Revelation 8:
13 And I beheld, and heard an angel flying through the midst of heaven, saying with a loud voice, Woe, woe, woe, to the inhabiters of the earth by reason of the other voices of the trumpet of the three angels, which are yet to sound!
Trumpet judgements 5, 6, 7 are called woe to the inhabiters of the earth judgments.
John was made known what woe 1 (5th trumpet) and woe 2 (6th trumpet) will be in Revelation 9. Woe 7 to the inhabiters of the earth is in Revelation 12:12, Satan cast down to earth having a time/times/half left.
Revelation 12:
12 Therefore rejoice, ye heavens, and ye that dwell in them. Woe to the inhabiters of the earth and of the sea! for the devil is come down unto you, having great wrath, because he knoweth that he hath but a short time.

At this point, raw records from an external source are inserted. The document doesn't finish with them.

# ML estimates for real and hypothetical materials

## TiAl(101) on C(111) (diamond structure)
ML-r²SCAN+rVV10 with HSE06 band edges results
Schottky barrier Φn: 3.94 eV

## PdCu2AgCl6 (space group #15)
ML-HSE06 hybrid DFT results
predicted electronic band gap: 0.10 eV

## Sr2SnO4 (space group Cmce), (112) surface
ML-r2SCAN meta-GGA results
valence band maximum below the vacuum level: 5.07 eV

## Pd3Bi2As2 (space group P21/c), (20-1) surface
ML-r2SCAN meta-GGA results
surface energy γ: 0.60 J m⁻²

## junction between In0.1875Al0.8125As0.6875P0.3125 and GaSb0.5P0.5 on a (110) InP substrate
ML-HSE06 with spin–orbit coupling results
remark: this method failed a lab check
valence band step from GaP0.5Sb0.5 to In0.1875Al0.8125As0.6875P0.3125: -0.72 eV

## ScRhMn4 (space group #38), (113) surface
ML-r2SCAN meta-GGA results
surface energy γ: 1.75 J m⁻²

## ML SnSe2 on a Tl (10-10) electrode
ML-r²SCAN+rVV10 with HSE06 band edges results
remark: this method failed a lab check
Schottky barrier Φn: 0.05 eV

## Zn2SnSb2 (space group I4cm)
ML-r²SCAN+rVV10 results
predicted electronic band gap: 0.00 eV

## orthorhombic GdScO3 (110)/tetragonal AcOBr (001)
ML-r²SCAN+rVV10 results
remark: this method failed a lab check
work per unit area to separate the interface into two free surfaces: 0.50 J m⁻²

## Sr2Zr3O8 (space group C2/m), Co on Zr's site
ML-r²SCAN with HSE06 band edges results
remark: further charges may be stable
acceptor level (1-/0) above Ev: 2.16 eV

## TiSi2 (010) (Cmcm) on tetragonal Zn3P2 (001)
ML-r²SCAN+rVV10 with HSE06 band edges results
remark: this method failed a lab check
Schottky barrier Φn: 0.84 eV

## melt-quenched amorphous 52.3Al2O3-43.8SrO-3.9La2O3 (mol%)
ML-r²SCAN with HSE06's shift results
remark: a learned potential made the glass; this method failed a lab check
predicted Tauc optical gap: 5.58 eV

## TaCs10AsS8F4 (space group #44), (010) surface
ML-r2SCAN meta-GGA results
surface energy γ: 0.17 J m⁻²

## GaRuSc (space group #189)
ML-r2SCAN meta-GGA results
ΔHf: -0.59 eV per atom

## Mo2SrO4 (space group #1), neutral missing oxygen atom (v_O), in the oxygen-rich limit
ML-r2SCAN meta-GGA results
E_form: 4.96 eV

## YIFe8B2 (space group P6/mmm)
ML-r2SCAN meta-GGA results
ΔHf: -0.10 eV per atom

* In2 Mn1 Pt7 Rh1 (Pm): ML-r2SCAN+U (remark: without LO-TO splitting) highest zone-center phonon frequency 227 cm⁻¹
* Br4 Co1 Rb2 (Pnma): ML-r2SCAN+U+rVV10 (remark: without LO-TO splitting) highest zone-center phonon frequency 247 cm⁻¹
* Ag6 Be1 Bi2 O7 (P6$_3$/mmc): ML-r2SCANh (remark: without LO-TO splitting) highest zone-center phonon frequency 816 cm⁻¹
* Ag2 Cd1 Ge1 S2 Se2 (Pmn2$_1$): ML-r2SCAN (remark: without LO-TO splitting) highest zone-center phonon frequency 358 cm⁻¹
* Ga2 Se2 Te2 Zn1 (C2): ML-r2SCAN+rVV10 (remark: without LO-TO splitting) highest zone-center phonon frequency 239 cm⁻¹
* Cr1 Te2 Zn1 (Pna2$_1$): ML-r2SCAN (remark: without LO-TO splitting) highest zone-center phonon frequency 225 cm⁻¹
* Ca3 Fe3 N5 (P$\bar{1}$): ML-r2SCAN (remark: without LO-TO splitting) highest zone-center phonon frequency 735 cm⁻¹
* C$_{24}$H$_{36}$N$_2$O$_4$S$_2$ (P$\bar{1}$): ML-r2SCAN+rVV10 (remark: without LO-TO splitting) highest zone-center phonon frequency 3254 cm⁻¹
* Mn4Fe3Ge3Ru2 (P1): ML-r2SCAN (remark: without LO-TO splitting) highest zone-center phonon frequency 281 cm⁻¹
* Mg14 Mn1 Ni1 O16 (P4/mmm): ML-r2SCAN+U (remark: without LO-TO splitting) highest zone-center phonon frequency 625 cm⁻¹
* Hg1 Ni2 O3 (Imm2): ML-r2SCAN (remark: without LO-TO splitting) highest zone-center phonon frequency 562 cm⁻¹
* Rb10Cu5Ge2As3S20 (P-421m): ML-r2SCAN (remark: without LO-TO splitting) highest zone-center phonon frequency 442 cm⁻¹
* Ca2 Cl1 Fe1 O3 (P4/nmm): ML-r2SCAN+U+rVV10 (remark: without LO-TO splitting) highest zone-center phonon frequency 703 cm⁻¹
* As1 Au1 Sr1 (P6$_3$/mmc): ML-r2SCAN (remark: without LO-TO splitting) highest zone-center phonon frequency 170 cm⁻¹
* Ga2 Ge1 La1 Ni1 (Imm2): ML-r2SCAN (remark: without LO-TO splitting) highest zone-center phonon frequency 249 cm⁻¹
* Br1 O1 Pr1 (P4/nmm): ML-r2SCAN (remark: without LO-TO splitting) highest zone-center phonon frequency 485 cm⁻¹
* Bi1 In1 Te3 (P2$_1$/m): ML-r2SCAN+rVV10 (remark: without LO-TO splitting) highest zone-center phonon frequency 177 cm⁻¹
* As17 B8 Sb1 Si14 (P$\bar{1}$): ML-r2SCAN (remark: without LO-TO splitting) highest zone-center phonon frequency 763 cm⁻¹
* Ca2 Li2 Pt2 S3 Se3 (C2): ML-r2SCAN+rVV10 (remark: without LO-TO splitting) highest zone-center phonon frequency 391 cm⁻¹
* Co(IO3)2 (P21): ML-r2SCAN (remark: without LO-TO splitting) highest zone-center phonon frequency 796 cm⁻¹
* FeGa2Se4 (P-42m): ML-r2SCAN (remark: without LO-TO splitting) highest zone-center phonon frequency 267 cm⁻¹
* La2 Pb1 S4 (I$\bar{4}$2d): ML-r2SCAN+rVV10 (remark: without LO-TO splitting) highest zone-center phonon frequency 270 cm⁻¹
* Mn1 Mo2 Se4 Te2 (P3m1): ML-r2SCAN+rVV10 (remark: without LO-TO splitting) highest zone-center phonon frequency 327 cm⁻¹
* Ag1 Al1 S1 Se1 (I2$_1$2$_1$2$_1$): ML-r2SCAN (remark: without LO-TO splitting) highest zone-center phonon frequency 426 cm⁻¹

ML-r²SCAN+rVV10 gives the ML HfSe2/Sn(100) interface an unrelaxed separation energy per unit area of 0.4 J m-2.

ML-r2SCAN meta-GGA predicts that La3MnWO6S3 in P6_3/m, No. 176 has a hole mass of 5 m0.

ML-r²SCAN+rVV10 predicts that amorphous Ta65Sn24Ba11 oxide (remark: a learned potential made the glass) has a Young's modulus of elasticity of 91 GPa.

ML-r²SCAN+rVV10 gives the ML WS2/AuIn2(111) interface an unrelaxed separation energy per unit area of 0.4 J m-2.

Estimates, from a fitted model

Columns: ML-estimated volume per atom [Å³]; ML-estimated formation energy [eV/atom]
UH₁₀C₄Cl₄O₂ 13.13 -0.74
CsUKS₃ 31.0 -1.76
ThZr₂I₁₂ (No. 12) 41.4 -1.12
ThMo₅ 18.00 0.01
R-3 RbUF6 17.80 -3.61
UNa₄Cl₂O₄ 17.05 -2.51
Np₃Tl₄ 26.5 -0.16
ThPo 29.6 -1.06
UZn₃O₆ 12.29 -2.38
ThTi₆Si₁₂Fe₈C 13.27 -0.61
UAsP 20.0 -0.96
CsU₁.₉₄Mo₀.₀₆P₄O₁₆ 15.45 -2.82
U₀.₂₅Tm₀.₇₅ 28.8 -0.01
Li₈U₅Ni₉O₂₈ 10.87 -2.34
EuMgPo₂ 34.1 -1.26
ThGa₈Cu₄ 15.80 -0.28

A fitted model's guesses for known or invented materials (not first-principles results):

Hf2Ti2Ga3W2C3 in C2/c was studied in ML-r2SCAN meta-GGA, where its plasma energy equals 2.9 eV.
Within ML-r2SCAN meta-GGA, the La-Ag-Ga-Al compound LaAgGa₂Al₄ in I4/mmm is found to have a plasma energy of 4.0 eV.
Within ML-r2SCAN meta-GGA, the Zn-Co-Ni-Bi compound Zn₂Co₆Ni₄Bi₃ in P4/mmm is found to have a plasma energy of 3.8 eV.
Within ML-r2SCAN meta-GGA, Ca3Pt4Zn4 in Immm is found to have a plasma energy of 4.1 eV.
# Output of a DFT surrogate for possibly hypothetical materials (not first-principles results)

Compound, Functional, Remark, Electron injection barrier [eV]
a-Al0.9Si0.1O1.55 on 1L-MoS2, ML-r2SCAN with hybrid band edges, a learned potential made the glass; this method failed a lab check, 2.25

Apparently, you’re going to continue to shirk the implications of the third woe Douglas, which 1 Thessalonians 4:16 and 1 Corinthians 15:52 support. The passage affirms the last trump, and catching up, the first resurrection precedes the wrath just before Christ returns. The saints are not on the earth at that time, which is also supported by Romans 5:9, 1 Thessalonians 1:10, and 5:9, affirming the saints are spared the wrath.

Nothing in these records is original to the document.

Neural-network predictions for materials that may not exist:

Calculations on the junction between Si0.8125Ge0.1875 and Al0.0625Ga0.9375As0.375Sb0.625, coherently strained to (110)-oriented Ge with ML-HSE06 + spin-orbit coupling (remark: this method failed a lab check) yield a valence band step from Al0.0625Ga0.9375As0.375Sb0.625 to Si0.8125Ge0.1875 of -0.7 eV.
Calculations on In0.1875Al0.375Ga0.4375As/Al0.3125Ga0.6875As on Si0.03125Ge0.84375Sn0.125(001) with ML-HSE06 + spin-orbit coupling (remark: this method failed a lab check) yield a valence band step from Al0.3125Ga0.6875As to In0.1875Al0.375Ga0.4375As of -0.1 eV.
With ML-HSE06 + spin-orbit coupling, we obtain for the junction between Zn0.6875Cd0.3125Se and Zn0.5625Cd0.1875Mg0.25S0.4375Se0.125Te0.4375, coherently strained to (001)-oriented Zn0.5625Cd0.4375Se0.75Te0.25 (remark: this method failed a lab check) a valence band step from Zn0.5625Cd0.1875Mg0.25S0.4375Se0.125Te0.4375 to Zn0.6875Cd0.3125Se of -0.2 eV.
Calculations on the junction between ZnS0.625Te0.375 and GaAs, coherently strained to (001)-oriented In0.375Ga0.625As with ML-HSE06 + spin-orbit coupling (remark: this method failed a lab check) yield a valence band step from GaAs to ZnS0.625Te0.375 of -0.5 eV.
Calculations on the junction between In0.125Ga0.875As0.375Sb0.625 and In0.125Al0.875Sb, coherently strained to (001)-oriented InP with ML-HSE06 + spin-orbit coupling (remark: this method failed a lab check) yield a valence band step from In0.125Al0.875Sb to In0.125Ga0.875As0.375Sb0.625 of 0.1 eV.
Calculations on In0.6875Al0.3125As0.5625Sb0.4375/AlAs0.5Sb0.5 on GaSb(001) with ML-HSE06 + spin-orbit coupling (remark: this method failed a lab check) yield a valence band step from AlAs0.5Sb0.5 to In0.6875Al0.3125As0.5625Sb0.4375 of 0.2 eV.
With ML-HSE06 + spin-orbit coupling, we obtain for the junction between In0.75Al0.1875Ga0.0625As and GaAs0.625P0.375, coherently strained to (001)-oriented GaSb (remark: this method failed a lab check) a valence band step from GaAs0.625P0.375 to In0.75Al0.1875Ga0.0625As of -0.3 eV.
With ML-HSE06 + spin-orbit coupling, we obtain for the junction between In0.125Al0.1875Ga0.6875N and Al0.6875Ga0.3125N, coherently strained to (0001)-oriented ZnO (remark: this method failed a lab check) a valence band step from Al0.6875Ga0.3125N to In0.125Al0.1875Ga0.6875N of 0.3 eV.
Calculations on In0.6875Ga0.3125As/In0.3125Al0.6875As on GaSb(110) with ML-HSE06 + spin-orbit coupling (remark: this method failed a lab check) yield a valence band step from In0.3125Al0.6875As to In0.6875Ga0.3125As of 0.2 eV.
With ML-HSE06 + spin-orbit coupling, we obtain for Al0.1875Ga0.8125As0.3125Sb0.6875/InAs on InP(001) (remark: this method failed a lab check) a valence band step from InAs to Al0.1875Ga0.8125As0.3125Sb0.6875 of 0.4 eV.
Calculations on In0.6875Al0.125Ga0.1875P/In0.25Al0.75As on InP(001) with ML-HSE06 + spin-orbit coupling (remark: this method failed a lab check) yield a valence band step from In0.25Al0.75As to In0.6875Al0.125Ga0.1875P of -0.1 eV.
Calculations on the junction between Si0.3125Ge0.625Sn0.0625 and Ge, coherently strained to (110)-oriented MgS0.9375Te0.0625 with ML-HSE06 + spin-orbit coupling (remark: this method failed a lab check) yield a valence band step from Ge to Si0.3125Ge0.625Sn0.0625 of -0.1 eV.
With ML-HSE06 + spin-orbit coupling, we obtain for the junction between GaSb and Zn0.1875Cd0.8125Se, coherently strained to (001)-oriented In0.55Ga0.45As (remark: this method failed a lab check) a valence band step from Zn0.1875Cd0.8125Se to GaSb of 1.6 eV.
With ML-HSE06 + spin-orbit coupling, we obtain for the junction between GaAs0.1875Sb0.8125 and In0.875Ga0.125As, coherently strained to (001)-oriented InP (remark: this method failed a lab check) a valence band step from In0.875Ga0.125As to GaAs0.1875Sb0.8125 of 0.6 eV.
With ML-HSE06 + spin-orbit coupling, we obtain for Ge/In0.125Ga0.875As on GaAs(001) (remark: this method failed a lab check) a valence band step from In0.125Ga0.875As to Ge of 0.5 eV.
Calculations on the junction between In0.0625Al0.3125Ga0.625P and ZnS0.25Se0.75, coherently strained to (001)-oriented In0.0625Al0.9375P with ML-HSE06 + spin-orbit coupling (remark: this method failed a lab check) yield a valence band step from ZnS0.25Se0.75 to In0.0625Al0.3125Ga0.625P of 0.3 eV.
Calculations on InAs0.375P0.625/In0.875Al0.125As0.8125P0.1875 on GaAs(001) with ML-HSE06 + spin-orbit coupling (remark: this method failed a lab check) yield a valence band step from In0.875Al0.125As0.8125P0.1875 to InAs0.375P0.625 of -0.2 eV.
Calculations on the junction between Al0.0625Ga0.9375Sb and In0.125Ga0.875As0.3125Sb0.6875, coherently strained to (001)-oriented In0.125Al0.875Sb with ML-HSE06 + spin-orbit coupling (remark: this method failed a lab check) yield a valence band step from In0.125Ga0.875As0.3125Sb0.6875 to Al0.0625Ga0.9375Sb of 0.0 eV.
Calculations on the junction between GaAs0.9375Sb0.0625 and Al0.0625Ga0.9375As0.4375P0.5625, coherently strained to (001)-oriented GaAs with ML-HSE06 + spin-orbit coupling (remark: this method failed a lab check) yield a valence band step from Al0.0625Ga0.9375As0.4375P0.5625 to GaAs0.9375Sb0.0625 of 0.3 eV.
Calculations on the junction between GaAs and In0.1875Al0.6875Ga0.125As, coherently strained to (001)-oriented GaP with ML-HSE06 + spin-orbit coupling (remark: this method failed a lab check) yield a valence band step from In0.1875Al0.6875Ga0.125As to GaAs of 0.3 eV.
Calculations on the junction between In0.4375Ga0.5625As0.375Sb0.625 and In0.3125Al0.6875As, coherently strained to (001)-oriented AlAs with ML-HSE06 + spin-orbit coupling (remark: this method failed a lab check) yield a valence band step from In0.3125Al0.6875As to In0.4375Ga0.5625As0.375Sb0.625 of 1.2 eV.
Calculations on In0.8125Al0.1875As0.625P0.375/GaAs0.0625Sb0.9375 on GaSb(001) with ML-HSE06 + spin-orbit coupling (remark: this method failed a lab check) yield a valence band step from GaAs0.0625Sb0.9375 to In0.8125Al0.1875As0.625P0.375 of -0.7 eV.
With ML-HSE06 + spin-orbit coupling, we obtain for In0.625Ga0.375P/GaAs on In0.375Ga0.625As(110) (remark: this method failed a lab check) a valence band step from GaAs to In0.625Ga0.375P of -0.5 eV.
With ML-HSE06 + spin-orbit coupling, we obtain for In0.9375Al0.0625As0.125P0.875/Zn0.625Cd0.375Se on InP(001) (remark: this method failed a lab check) a valence band step from Zn0.625Cd0.375Se to In0.9375Al0.0625As0.125P0.875 of 0.4 eV.
Calculations on the junction between In0.1875Ga0.8125As and Al0.625Ga0.375As0.1875P0.8125, coherently strained to (001)-oriented GaAs with ML-HSE06 + spin-orbit coupling (remark: this method failed a lab check) yield a valence band step from Al0.625Ga0.375As0.1875P0.8125 to In0.1875Ga0.8125As of 0.7 eV.
Calculations on the junction between In0.1875Al0.8125N and In0.3125Al0.5625Ga0.125N, coherently strained to (0001)-oriented GaN with ML-HSE06 + spin-orbit coupling (remark: this method failed a lab check) yield a valence band step from In0.3125Al0.5625Ga0.125N to In0.1875Al0.8125N of -0.4 eV.
With ML-HSE06 + spin-orbit coupling, we obtain for In0.625Al0.1875Ga0.1875Sb/InP on InP0.125Sb0.875(001) (remark: this method failed a lab check) a valence band step from InP to In0.625Al0.1875Ga0.1875Sb of 0.4 eV.
Calculations on the junction between GaSb and In0.8125Al0.1875Sb, coherently strained to (110)-oriented CdS0.1875Te0.8125 with ML-HSE06 + spin-orbit coupling (remark: this method failed a lab check) yield a valence band step from In0.8125Al0.1875Sb to GaSb of 0.1 eV.
Calculations on the junction between GaSb and In0.8125Al0.1875As0.6875Sb0.3125, coherently strained to (001)-oriented In0.875Al0.125As with ML-HSE06 + spin-orbit coupling (remark: this method failed a lab check) yield a valence band step from In0.8125Al0.1875As0.6875Sb0.3125 to GaSb of 0.4 eV.
Calculations on the junction between Si0.5625Ge0.4375 and In0.3125Al0.6875As0.375P0.625, coherently strained to (001)-oriented Si0.25Ge0.75 with ML-HSE06 + spin-orbit coupling (remark: this method failed a lab check) yield a valence band step from In0.3125Al0.6875As0.375P0.625 to Si0.5625Ge0.4375 of 0.7 eV.
With ML-HSE06 + spin-orbit coupling, we obtain for the junction between Ge and ZnSe0.8125Te0.1875, coherently strained to (001)-oriented In0.875Ga0.125P (remark: this method failed a lab check) a valence band step from ZnSe0.8125Te0.1875 to Ge of 1.2 eV.
Calculations on the junction between GaAs0.75P0.25 and ZnSe0.8125Te0.1875, coherently strained to (001)-oriented GaAs with ML-HSE06 + spin-orbit coupling (remark: this method failed a lab check) yield a valence band step from ZnSe0.8125Te0.1875 to GaAs0.75P0.25 of 0.5 eV.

Revelation 11:15-18 affirm the wrath of God is confined to the third woe, so your dogma about the phrase “the inhabiters of the earth” and Chapter 13 are rubbish, fit for the fire (1 Corinthians 3:13). The power given the beast to “overcome the saints” is taken from it during the great tribulations, which confirms Revelation 13 is historical, in the past. The great tribulations are to separate the wheat from the tares, which is conspicuously absent in your dogma.
Historicists don’t hold on one side of their mouth that the saints are spared tribulations; on the other, they are not.

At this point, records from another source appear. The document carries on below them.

Predictions of a model fitted to DFT

Formula & Functional & Remark & Static dielectric constant \\
\hline
glassy S$_{33}$Ba$_{29}$As$_{28}$Se$_{10}$ & ML-r²SCAN & a learned potential made the glass & 14.7 \\
glassy Al$_{0.65}$La$_{0.27}$B$_{0.08}$O$_{0.25}$N$_{0.83}$ & ML-r²SCAN & a learned potential made the glass & 15.6 \\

Estimates from a network trained on simulations for known or invented materials.

When WO3(001) covered by Tl(0001) is calculated with ML-r2SCAN+rVV10 with HSE06 band edges, the n-type SBH is 0.3 eV.
When Na3Lu2VSe3O4 [Cmc21] is calculated with ML-DFT-r2SCAN, the me* is 5 m_e.
We ran ML-r2SCAN+rVV10 on amorphous Ta71Zr23Ti6 oxide (remark: a learned potential made the glass) and found that its formation energy per atom (E_form) is -3.2 eV atom⁻¹.
We ran ML-DFT-r2SCAN on trigonal Ga2Mg6O9 [P-31m] and found that its formation enthalpy is -2.7 eV atom⁻¹.
We ran ML-DFT-r2SCAN on 1T-CrSe2 and found that its ρ(300 K) is 59 μΩ-cm.
When tetragonal Ag6FeHf3S12Sn [I-4] is calculated with ML-r2SCAN+rVV10, the Tr(κL)/3 of the isotopically pure material at room temperature (BTE, r2SCAN functional) is 0.5 W/(m·K).
We ran ML-r2SCAN+rVV10 on monolayer PtS2 on Ni(111) and found that its Wad (unrelaxed) is 1.8 J/m^2.
When orthorhombic Ru3Sc2Ta [Cmmm] is calculated with ML-DFT-r2SCAN, the ħω_p is 5.2 eV.
When triclinic Cu6In3O20Sb3Se6Sn8 [P-1] (temperature: 300 K) is calculated with ML-DFT-r2SCAN, the lattice thermal conductivity κ_pure of isotopically pure material is 1.1 W/(m·K).
When the 4H-SiC–a-Sc0.6Ge0.4O1.7 interface is calculated with ML-r2SCAN with hybrid band edges (remark: a learned potential made the glass; this method failed a lab check), the barrier height for electrons going from 4H-SiC to Sc0.6Ge0.4O1.7 is 0.6 eV.
We ran an ML model of a dielectric-dependent hybrid+SOC on the junction between β-AlIn0.25Ga0.75O3 and β-(Al0.75In0.25)2O3, strained to β-Al0.75In0.5Ga0.75O3 (001) (remark: this method failed a lab check) and found that its barrier height for electrons going from β-AlIn0.25Ga0.75O3 to β-Al1.5In0.5O3 is 0.3 eV.
When chlorine at the tellurium position in monoclinic S2TeZn3 [Cc] is calculated with ML-DFT-HSE06 (remark: further charges may be stable), the E(-1/0) - E_VBM is 2.5 eV.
Neural-network predictions for possibly hypothetical materials.

| compound | symmetry | system | functional | remark | result |
|---|---|---|---|---|---|
| amorphous In83P17 oxide | - | - | ML-r2SCAN+rVV10 | a learned potential made the glass | energy of formation -1.96 eV/atom |
| amorphous SiO2/HfO2 with an oxide layer of 75% Zr and 25% Tc | - | - | ML-r2SCAN | a learned potential made the glass; this method failed a lab check; the HfO2 is largely crystalline | ΔV_T -0.213 V |
| BaSrMnS3 | Cmcm | (110) surface | ML-r2SCAN+rVV10 | - | surface energy 0.72 J/m2 |
| C5H9O4PS | Pna21 | - | ML-r2SCAN+rVV10 | - | formation energy per atom -0.58 eV/atom |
I41/amd Sn(110) on Pm-3m BaZrO3(100) was studied in ML-r²SCAN+rVV10 with HSE06 band edges (remark: this method failed a lab check), where its electron injection barrier equals 1.52 eV. Pm-3m FeCo(110) on R-3m Bi2Te3(0001) was studied in ML-r²SCAN+rVV10 with HSE06 band edges (remark: this method failed a lab check), where its electron injection barrier equals -0.73 eV. RuO2(100) on a Sb2S3(101) substrate, fit 2 was studied in ML-r²SCAN+rVV10 with HSE06 band edges (remark: this method failed a lab check), where its electron injection barrier equals 1.04 eV. P4/mbm Nb3Si2(100) on Fm-3m Cs2GeF6(111), fit 4 was studied in ML-r²SCAN+rVV10 with HSE06 band edges (remark: this method failed a lab check), where its electron injection barrier equals 0.92 eV.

Jerry, I have already gone over why your question is invalid, a multitude of times. You are the one saying the eighth king preceded Nero (king 6). I stated that the eighth king is king 7 who continues the "short space" (as it says in the text of Revelation 17:10) of 42 months as the eighth king. You also changed kings in the text to kingdoms. And you also changed 42 months into 1260 years.
Differently, my question is simple and not presumptuous, and is not invalid, because Jesus said that there would be great tribulation as was never before and will never be again, beginning when the abomination of desolation is setup in the holy place.
Do you admit that the great tribulation has not taken place yet ?
Your presumptions “are” in the failure to grasp passages like Revelation 17:9-11 and Revelation 13:7 and think you can school others! I’m not going to let you sidestep those failures and move on, which you continually attempt. These failures are foundational to your misguided futurism, and unless they are corrected, the truth about the “great tribulations” is beyond your comprehension. Let me cite a relevant text which summarizes your obliviousness in the matter.
Who among you will give ear to this? Who will hearken and hear for the time to come? Who gave Jacob for a spoil, and Israel to the robbers? did not the LORD, he against whom we have sinned? for they would not walk in his ways, neither were they obedient unto his law. Therefore he hath poured upon him the fury of his anger, and the strength of battle: and it hath set him on fire round about, yet he knew not; and it burned him, yet he laid it not to heart. (Isaiah 42:23-25)
My opening posts, which obviously you didn't read, were thoroughly documented and established that the Protestants were the ones that secularized society by their intercourse with the kings of the earth, which enriched the merchants of the earth. They were conformed to the world, and the Church went along with it in its attitude that it was “rich and increased with goods, and had need of nothing.” Such conformity to the world has consequences, which is what Isaiah is about above. God was judging them all along for their conformity to the world, but they refused to see it. Preterism and futurism and many historicists are in the same boat; they are “wretched, and miserable, and poor, and blind, and naked,” and refuse to see that "we" are under God’s judgment currently.
My question is valid, Douglas because Revelation 17:10-11 affirms the sixth king reigns and that the scarlet beast is one of the five that had fallen and will rise as the eighth. That means the beast is out of power during the reigns of the sixth and seventh kings.
Admit that is what the passage means, Douglas, and answer my question, and I’ll answer yours.
So again, I’ll answer your question when you answer mine. If the sixth kings are Julius Caesar, Augustus, Tiberius, Caligula, Claudius, and Nero, according to your convoluted interpretation, how is it that the future beast preceded Nero according to verses 9-11? You still haven’t answered that.